And yet, how should one react to the resurfacing of yet another supposedly “lost treasure.” Described conversely as both ‘immature’ and instrumental in the ‘development of his writing process,’ it is not difficult to understand why Kerouac is so often deemed a writer prone to turbulent reception. Even the man himself would be the first to question the worth of The Sea Is My Brother, describing it candidly as ‘a crock as literature’; further evidence that when it comes to Kerouac, unanimity should never be expected.

The novel, discovered in the writer’s meticulously kept archive was received with a feeling of surprise having only claiming a brief mention in a letter to his brother in law. As such, it’s likely that this work could have easily been left to gather dust. Nevertheless, even those prone to criticism when it comes the Kerouac agree that against his more prestigious later works, The Sea Is My Brother could provide an interesting and enlightening example of a writer still struggling to find his niche.
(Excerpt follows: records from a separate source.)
Task: estimate the HSE06+D3(BJ) result for monoclinic C8H18N2Se4 (C2/m) (remark: doubtful).
Answer: hole mass (harmonic mean over directions) 2.306 m_e

Q: What does LDA give for tetragonal Rb2MoOCl5 (I4mm) (-1% (110) biaxial strain) (remark: doubtful: the gap is so narrow that the bands may be inverted)?
A: The hole mass (harmonic mean over directions) is 2.207 m_e.

Q: What does LDA (VWN) give for double perovskite Sr2CoNbO6 (Fm-3m) (remark: doubtful)?
A: The hole mass (harmonic mean over directions) is 2.942 m_e.

Q: What does r2SCAN+D4 give for triclinic C16H30Si2 (P-1)?
A: The hole mass (harmonic mean over directions) is 3.053 m_e.

Task: estimate the TASK result for SiGe (P-6m2) (+0.75% biaxial strain in the (10-10) plane).
Answer: hole mass (harmonic mean over directions) 0.197 m_e

Task: estimate the PBEsol result for Rb4Te3Se (Pm).
Answer: hole mass (harmonic mean over directions) 0.575 m_e

Task: estimate the MS2 result for tetragonal ordered W0.75Mo0.25O3 (I4mm) (remark: doubtful).
Answer: hole mass (harmonic mean over directions) 1.608 m_e

Q: What does vdW-DF-cx give for trigonal ordered In0.5Ga0.5P (P3m1) (ε_biax = +1.5% in the (0001) plane, all other strains zero)?
A: The hole mass (harmonic mean over directions) is 0.156 m_e.

Q: What does r2SCAN+D3(BJ)-ATM give for hexachlorobenzene (C6Cl6) (+1% (100) biaxial strain)?
A: The hole mass (harmonic mean over directions) is 3.117 m_e, the energy relative to the unstrained cell is 0.167 meV/atom and the mean in-plane stress, positive in tension is 0.153 GPa.

Task: estimate the r2SCAN+D3(BJ) result for triclinic CH8N4O4Se (P-1) (at the lattice parameters of CH8N4O4S) (remark: doubtful).
Answer: hole mass (harmonic mean over directions) 4.973 m_e

Q: What does PBEsol give for tetragonal Na3SeO4F (I4/mcm) (remark: doubtful)?
A: The hole mass (harmonic mean over directions) is 2.374 m_e.

Q: What does PBEsol+D3(BJ) give for monoclinic C6H9N3S2 (P21) (pressure: 1.5 GPa)?
A: The hole mass (harmonic mean over directions) is 4.126 m_e.

Q: What does rVV10 give for monoclinic C2H6Hg2O6Te2 (C2/c) (pressure: 6 GPa)?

But does this change what Jack Kerouac and ‘The Beat Generation’ as a movement have grown to represent? Does this hold any bearing on how an enthusiastic reader should receive this latest (and earliest) of Kerouac’s work? Cynically put, the once fast living, self-proclaimed iconoclastic writers have now become household names, their celebrity far exceeding their reputation as serious authors. As such, is The Sea Is My Brother nothing more than the capitalisation of a man celebrated for the romance of his lifestyle rather than the romance of his words? Indeed, even the ‘stream of consciousness’ writing style that Kerouac championed for much of his life has famously been criticised as ‘typing, not writing.’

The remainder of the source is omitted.